I know many of you want the new, shiny thing; but voluntary simplicity is becoming a major movement in other areas of life as well, and truthfully I really think it's time we brought it to computer use as well. I am certified as a Permaculture designer, and I truthfully view use of the BSDs as being as close as I can get to using a computer in a Permacultural manner. The word Permaculture is short for "permanent culture," and UNIX is timeless.
The industry does not want independent software developers. The industry wants teams of full-time employees.
When I read what you typed I am perplexed
Exactly which industry that you are referring to?
I have had a string of successful investments in many starts-up and will invest more in the future and it is never my intention to change those starts-up into humongous monsters (although if they change by themselves I won't stop them) employing teams and teams of data monkeys
But TFA does contain a nugget a truth, that is, the so-called " Software Renaissance " is long dead - but not because of the mobile platform, rather, it was because of everybody and their granny's second cousin all chasing after the same pot of gold and copy-catting each others
Instead of exploring new fields, instead of coming up with something exciting, so many starts-up went bust trying to re-invent the wheel (and worse, trying to copy-cat the original shape of the wheel and then sell it as their own invention)

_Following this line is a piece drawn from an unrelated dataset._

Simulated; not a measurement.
{"property": "binding energies and charge levels of a defect pair", "host": "α-quartz SiO₂", "formula": "SiO2", "space_group": "P3_221", "defect": "Ga on a site of Si next to an interstitial Cu", "symbol": "Ga_Si–Cu_i", "method": "The defects' values and the gaps are calculated by DFT, and not measured. The main ones are the hybrid HSE06's, with PBE0's and r²SCAN's beside them where those were obtained. The program is the DFT code, a plane-wave PAW code, at 420 eV, with one mean-value k-point in each supercell. In every functional the cell is held at r²SCAN's lattice, and the host's sites and the distances between them are r²SCAN's. At each charge r²SCAN relaxed many starts in the small cell (sites, bonds made or broken, spins and random moves), and the best of those in the main cell. HSE06 then relaxed the best few at the charges that might be stable, with further starts where a carrier might settle on one atom. PBE0, whose gap is wider, relaxed HSE06's lowest states again. Charged cells have Kumagai and Oba's correction (Phys. Rev. B 89, 195205), by our own code, with the static permittivity. Band edges are the perfect crystal's in the same functional, a hybrid's from a coarse mesh plus r²SCAN's change to a fine one, and they aren't shifted to the measured gap. As a check of the size, r²SCAN's lowest structures were relaxed again in the large cell. There is no spin–orbit coupling, dispersion term or vibrational energy. Each run's spin is collinear and fixed. Open shells with no net spin were tried only on dangling bonds in a covalent crystal, or where some moments had turned over by themselves. Holes on separate anions were mostly tried only with parallel spins, so their net spin is undecided.", "known_error": "Against 60 measured levels of pairs, most of them in Si and none a deep one in an oxide, this method's HSE06 missed by 0.09 eV on average and by at most 0.42, so close levels or spins may be in the wrong order, and 14 of the 60 came out metastable or at or beyond a band's edge. Against 18 measured binding energies HSE06 missed by 0.21 eV on average and by at most 0.74, nearly always binding too strongly. Other functionals' values weren't checked against measurements. Levels in wide-gap oxides and nitrides are probably less sure, since they move with the share of exact exchange. The large cell moved about 95% of r²SCAN's levels and bindings by 0.09 eV or less, though it tends to move a layered host's further. Searching 61 defects again, with three times the random moves, found a lower state in HSE06 for 5 of them, by 0.2 to 0.5 eV, and at 7 of 183 stable charges.", "definitions": "The two parts are nearest neighbours of their kinds of site, and an interstitial lies beside its partner or on an atom beside it. A binding energy is the separate parts' energy less the pair's, so it's positive where they attract. At a fixed charge the parts share it in the cheapest way that their counted states allow, which may leave a hole (h⁺) or an electron (e⁻) to the crystal. At a given Fermi level each has its own stable charge, and electrons come and go at that level. A neutral defect is the lowest of its neutral state and its charged ones with their carriers given to the crystal, at the band's edge or self-trapped. Each charge has the lowest sites, shape and spin that were found for it, so a level may join states on unlike sites. Levels are thermodynamic. Stable charges, structures and unlabelled values are HSE06's. A level at or just beyond an edge is of a localised state, and may lie inside the real gap, above all where HSE06's is too narrow. Another functional's values are for the same charges, from its own valence band, and may lie outside its own gap. They're left out where no such state was obtained in it, or its lowest isn't counted. A state isn't counted if a carrier has over 30% of its weight spread on the far half of the atoms, so shallow, hydrogen-like levels are missing, and such a donor or acceptor shows as charged across the gap. Nor is one in which the host breaks down at an extreme charge, by joining its anions with more holes than the parts bring or by further atoms leaving their sites, though most that have a milder charge's shape do count, as do most pairs with v_O at +2. Such states weren't searched in full. A state's energy is its cell's less the perfect cell's, with its electrons exchanged at the valence band's top and no reservoir for its atoms. Its nearest atoms are in Å from its middle. An atom's moment is the spin in its share of the cell, which can be a neighbour's dangling bond's. A small v is a vacancy.", "notes_with_values_in_HSE06_unless_they_name_another_method": ["Some of these results are doubtful; see the notes after them."], "band_gap_eV": {"HSE06": 7.78, "PBE0": 8.55, "r2SCAN": 6.6}, "binding_energies": {"at_fixed_charge": [{"reaction": "Ga_Si(0) + Cu_i(+1) → Ga_Si–Cu_i(+1)", "binding_eV": {"HSE06": 2.82, "PBE0": 2.82, "r2SCAN": 2.53, "r2SCAN_in_the_large_cell": 2.5}}, {"reaction": "Ga_Si(-1) + Cu_i(+1) → Ga_Si–Cu_i(0)", "binding_eV": {"HSE06": 1.48, "PBE0": 1.48, "r2SCAN": 1.43, "r2SCAN_in_the_large_cell": 1.43}}, {"reaction": "Ga_Si(-1) + Cu_i(-1) → Ga_Si–Cu_i(-2)", "binding_eV": {"HSE06": -0.23, "PBE0": -0.23, "r2SCAN": -0.14, "r2SCAN_in_the_large_cell": -0.07}}], "by_fermi_level_in_HSE06": [{"fermi_level": "the valence band's top", "reaction": "Ga_Si(+1) + Cu_i(+2) + 2 e⁻ → Ga_Si–Cu_i(+1)", "binding_eV": {"HSE06": 1.3}}, {"fermi_level": "mid-gap", "reaction": "Ga_Si(-1) + Cu_i(+1) → Ga_Si–Cu_i(0)", "binding_eV": {"HSE06": 1.48}}, {"fermi_level": "the conduction band's bottom", "reaction": "Ga_Si(-1) + Cu_i(-1) → Ga_Si–Cu_i(-2)", "binding_eV": {"HSE06": -0.23}}], "between_neutral_defects_in_HSE06": {"binding_eV": {"HSE06": 6.56}, "with_their_carriers_in_the_crystal": []}}, "stable_charges_in_HSE06": [1, 0, -2], "charge_transition_levels": [{"transition": "(+1/0)", "above_valence_band_eV": {"HSE06": 2.72, "PBE0": 3.12, "r2SCAN": 1.89, "r2SCAN_in_the_large_cell": 1.88}, "below_conduction_band_in_HSE06_eV": 5.06}, {"transition": "(0/-2)", "above_valence_band_eV": {"HSE06": 6.71, "PBE0": 7.1, "r2SCAN": 5.74, "r2SCAN_in_the_large_cell": 5.72}, "below_conduction_band_in_HSE06_eV": 1.08}], "levels_of_metastable_charges_between": [{"transition": "(0/-1)", "above_valence_band_eV": {"HSE06": 7.51, "r2SCAN": 6.45}, "below_conduction_band_in_HSE06_eV": 0.27}, {"transition": "(-1/-2)", "above_valence_band_eV": {"HSE06": 5.9, "r2SCAN": 5.02}, "below_conduction_band_in_HSE06_eV": 1.88}], "parts_alone": {"Ga_Si": {"stable_charges_in_HSE06": [1, 0, -1], "charge_transition_levels": [{"transition": "(+1/0)", "above_valence_band_eV": {"HSE06": 0.15, "PBE0": 0.53, "r2SCAN": -0.18, "r2SCAN_in_the_large_cell": -0.16}, "below_conduction_band_in_HSE06_eV": 7.63}, {"transition": "(0/-1)", "above_valence_band_eV": {"HSE06": 1.38, "PBE0": 1.77, "r2SCAN": 0.79, "r2SCAN_in_the_large_cell": 0.81}, "below_conduction_band_in_HSE06_eV": 6.4}]}, "Cu_i": {"stable_charges_in_HSE06": [2, 1, -1], "charge_transition_levels": [{"transition": "(+2/+1)", "above_valence_band_eV": {"HSE06": 1.38, "PBE0": 1.76, "r2SCAN": 0.52, "r2SCAN_in_the_large_cell": 0.55}, "below_conduction_band_in_HSE06_eV": 6.41}, {"transition": "(+1/-1)", "above_valence_band_eV": {"HSE06": 5.85, "PBE0": 6.25, "r2SCAN": 4.95, "r2SCAN_in_the_large_cell": 4.97}, "below_conduction_band_in_HSE06_eV": 1.93}], "levels_of_metastable_charges_between": [{"transition": "(+1/0)", "above_valence_band_eV": {"HSE06": 6.47, "r2SCAN": 5.47}, "below_conduction_band_in_HSE06_eV": 1.32}, {"transition": "(0/-1)", "above_valence_band_eV": {"HSE06": 5.24, "r2SCAN": 4.44}, "below_conduction_band_in_HSE06_eV": 2.54}]}}, "states": [{"method": "HSE06", "charge": 2, "stable_for_fermi_levels_eV": null, "net_spin_μB": 2, "structure": "One Ga lies on a 4-fold site of Si, with 4 O at 1.72 to 1.91 Å. One Cu lies between the sites, with 4 O at 1.86 to 2.31 Å. Those two atoms are 2.80 Å apart. Its largest moments, in μB, are 0.81 on O and 0.77 on Cu.", "energy_eV": {"HSE06": -9768.936}, "of_which_Kumagai_Oba_correction_eV": 1.748}, {"method": "HSE06", "charge": 1, "stable_for_fermi_levels_eV": [0.0, 2.72], "net_spin_μB": 1, "structure": "One Ga lies 0.35 Å from a 4-fold site of Si, with 4 O at 1.74 to 1.91 Å. One Cu lies between the sites, with 4 O at 1.85 to 2.37 Å. Those two atoms are 2.80 Å apart. Its largest moments, in μB, are 0.76 on Cu.", "energy_eV": {"HSE06": -9769.438}, "of_which_Kumagai_Oba_correction_eV": 0.54, "nearest_atoms": ["Ga 0.55 1.23 -0.38", "Cu -0.55 -1.23 0.38", "O -0.11 2.66 -1.13", "O 2.17 1.36 0.27", "O -0.63 0.53 0.94", "O 0.32 -0.46 -1.22", "O -0.67 -3.15 0.23"], "next_state_found": {"method": "HSE06", "higher_by_eV": {"HSE06": 0.26}, "net_spin_μB": 1, "structure": "One Cu lies between the sites, with 4 O at 1.85 to 2.40 Å. One Ga lies 0.37 Å from a 4-fold site of Si, with 4 O at 1.74 to 1.90 Å. Those two atoms are 2.72 Å apart. Its largest moments, in μB, are 0.77 on Cu."}}, {"method": "HSE06", "charge": 0, "stable_for_fermi_levels_eV": [2.72, 6.71], "net_spin_μB": 0, "structure": "One Ga lies 0.34 Å from a 4-fold site of Si, with 4 O at 1.76 to 1.86 Å. One Cu lies between the sites, with 4 O at 2.00 to 2.36 Å. Those two atoms are 2.75 Å apart.", "energy_eV": {"HSE06": -9766.714}, "of_which_Kumagai_Oba_correction_eV": 0, "nearest_atoms": ["Ga 0.56 1.25 -0.12", "Cu -0.56 -1.25 0.12", "O -0.11 2.74 -0.79", "O 2.19 1.42 0.55", "O 0.48 -0.18 -1.30", "O -0.59 0.50 1.13", "O -0.70 -3.19 0.56"], "next_state_found": {"method": "HSE06", "higher_by_eV": {"HSE06": 0.06}, "net_spin_μB": 0, "structure": "One Cu lies between the sites, with 4 O at 1.97 to 2.42 Å. One Ga lies 0.32 Å from a 4-fold site of Si, with 4 O at 1.76 to 1.87 Å. Those two atoms are 2.71 Å apart."}}, {"method": "HSE06", "charge": -1, "stable_for_fermi_levels_eV": null, "net_spin_μB": 1, "structure": "One Ga lies on a 4-fold site of Si, with 4 O at 1.77 to 1.86 Å. One Cu lies between the sites, with 2 O at 1.97 to 2.29 Å and 1 Si at 2.34 Å. Those two atoms are 2.82 Å apart. Its largest moments, in μB, are 0.34 on Cu and 0.21 on Si.", "energy_eV": {"HSE06": -9759.204}, "of_which_Kumagai_Oba_correction_eV": 0.162}, {"method": "HSE06", "charge": -2, "stable_for_fermi_levels_eV": [6.71, 7.78], "net_spin_μB": 0, "structure": "One Si lies between the sites, with 4 O at 1.56 to 1.66 Å. One O lies between the sites, with 2 Si at 1.56 to 1.77 Å. One Cu lies between the sites, with 2 O at 2.11 to 2.64 Å and 1 Ga at 2.27 Å. One Ga lies 0.38 Å from a 4-fold site of Si, with 3 O at 1.88 to 1.90 Å and 1 Cu at 2.27 Å. A 4-fold site of Si is empty, 1.29 Å from the Si, 2.84 Å from the O and 1.59 Å from the Cu. A 2-fold site of O is empty, 2.88 Å from the Si, 4.44 Å from the O and 1.14 Å from the Cu. The two empty sites are 1.61 Å apart.", "energy_eV": {"HSE06": -9753.299}, "of_which_Kumagai_Oba_correction_eV": 0.947, "nearest_atoms": ["Si 1.06 -0.92 -0.56", "O 2.09 -1.85 -1.27", "Cu -1.44 0.22 -0.09", "Ga -0.97 1.83 1.43", "O 1.17 0.60 -1.04", "O 1.14 -1.00 1.05", "O -0.46 -1.42 -1.00", "Si 3.69 -2.40 -1.80", "O 0.72 2.26 2.12", "O -1.55 3.60 1.09", "O -1.78 1.47 3.11"], "next_state_found": {"method": "HSE06", "higher_by_eV": {"HSE06": 0.05}, "net_spin_μB": 0, "structure": "One Si lies between the sites, with 4 O at 1.58 to 1.66 Å. One O lies between the sites, with 2 Si at 1.58 to 1.78 Å. One Ga lies 0.33 Å from a 4-fold site of Si, with 3 O at 1.88 to 1.89 Å and 1 Cu at 2.27 Å. One Cu lies between the sites, with 3 O at 2.11 to 2.73 Å and 1 Ga at 2.27 Å. A 4-fold site of Si is empty, 1.21 Å from the Si, 2.78 Å from the O and 2.82 Å from the Ga. A 2-fold site of O is empty, 2.80 Å from the Si, 4.36 Å from the O and 1.32 Å from the Ga. The two empty sites are 1.61 Å apart."}}], "search": {"charges_tried": [-4, -3, -2, -1, 0, 1, 2, 3], "r2SCAN_relaxations_in_the_small_cell": 442, "r2SCAN_relaxations_in_the_main_cell": 63, "HSE06_relaxations": 25}, "host_crystal": {"lattice": "relaxed in r²SCAN", "primitive_cell_Å": ["4.9208 0.0000 0.0000", "-2.4604 4.2615 0.0000", "0.0000 0.0000 5.4165"], "atoms_Å": ["Si 2.3079 0.0000 3.6110", "Si -1.1539 1.9987 1.8055", "Si 1.3064 2.2628 0.0000", "O -1.0889 3.1153 2.9720", "O 0.3069 1.7608 1.1665", "O 0.7820 3.6469 4.7775", "O 3.2424 0.6146 2.4444", "O 1.3715 1.1462 4.2499", "O 2.7673 2.5007 0.6389"], "static_permittivity_in_r2SCAN_xx_yy_zz": [4.4, 4.4, 4.6], "supercells": {"small": {"atoms": 72, "nearest_image_Å": 10.1}, "main": {"atoms": 144, "nearest_image_Å": 13, "matrix": [[-2, 1, 0], [-2, -3, 0], [2, 1, 2]], "k_point": [0.23, -0.23, -0.25]}, "large": {"atoms": 288, "nearest_image_Å": 16.9}}}, "notes_on_the_results": {"notes_with_values_in_HSE06_unless_they_name_another_method": ["Ga_Si–Cu_i(-2) has more of the host's atoms off their sites than at 0, so its further carriers may be held by the rearranged host as much as by the defect.", "Cu_i(-1) has more of the host's atoms off their sites than at +1, so its further carriers may be held by the rearranged host as much as by the defect."]}, "run_times": ["search of many r²SCAN relaxations, four at a time, in the small cell, 11 runs (72 to 73 atoms): 702 to 1,493 s each on 16 vCPUs (AMD EPYC).", "r²SCAN relaxation, in the main cell, 64 runs: 29 to 273 s each on 8 vCPUs (AMD EPYC, Intel Xeon).", "HSE06 band edges, in the primitive cell (9 atoms): 14 s on 32 vCPUs (AMD EPYC).", "r²SCAN band edges, in the primitive cell, 2 runs (9 atoms): 5 to 16 s each on 32 vCPUs (AMD EPYC).", "HSE06 relaxation, in the main cell, 26 runs: 5 to 16 s each on one H100.", "r²SCAN relaxation, in the large cell: 27 s on 32 vCPUs (AMD EPYC).", "r²SCAN relaxation, in the large cell, 3 runs: 6 to 9 s each on one H100.", "PBE0 relaxation, in the main cell, 4 runs: 5 to 8 s each on one H100.", "PBE0 band edges, in the primitive cell (9 atoms): 12 s on 32 vCPUs (AMD EPYC)."]}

The starts-up that I invest in are those which are offering something that I simply do not see much in the marketplace, and yet, the things that they are doing (sometime it's the back-office thing that consumers don't get to see too often) prove to be essential and become de-facto in the respective niche that they have created
But if I were to take a step back, I reckon that what is happening to the mobile platform is a repeat of what had happened to the desktop (and related big-iron) scene --- which is, too many people (including geeks) are too lazy to explore a new field, rather than do something completely new, they tried to "do a better version" of what is already available in the marketplace
There are only so many improvements one can do to a spreadsheet program, for example - as there are only so many "re-invented angry bird" that the market can bare
Muchas Gracias, Señor Edward Snowden !
Writer? Am I the only one who thought that saying "writer" is a great euphemism for unemployed? This might turn out to be a great vacation that ends when he runs out of money.
Why do we call it race top the bottom and we are sad when we are talking cost of software but we call it economies of scale when we buy hardware and we are happy ?
Yeah id like to see 1000000 phones die, on day 5 of a major weather event
Liberty freedom are no1, not dicks in suits.
I want a GPS app that when I follow a route it does not "FREAK the hell OUT" when I pull off for gas or lunch. It also should pull the current weather radar and allow it to be superimposed over my GPS map so I can see if I am going to be driving into rain. We have ALL this information right now all the technology is there. Yet programmers are too damned lazy to add real features that people will want.. Instead we get crap like Flappy Bird and oh a new redesigned User Interface!
Everyone wants their own secret sauce to be kept hidden, and I want to beat them with a sack of doorknobs.
Do not look at laser with remaining good eye.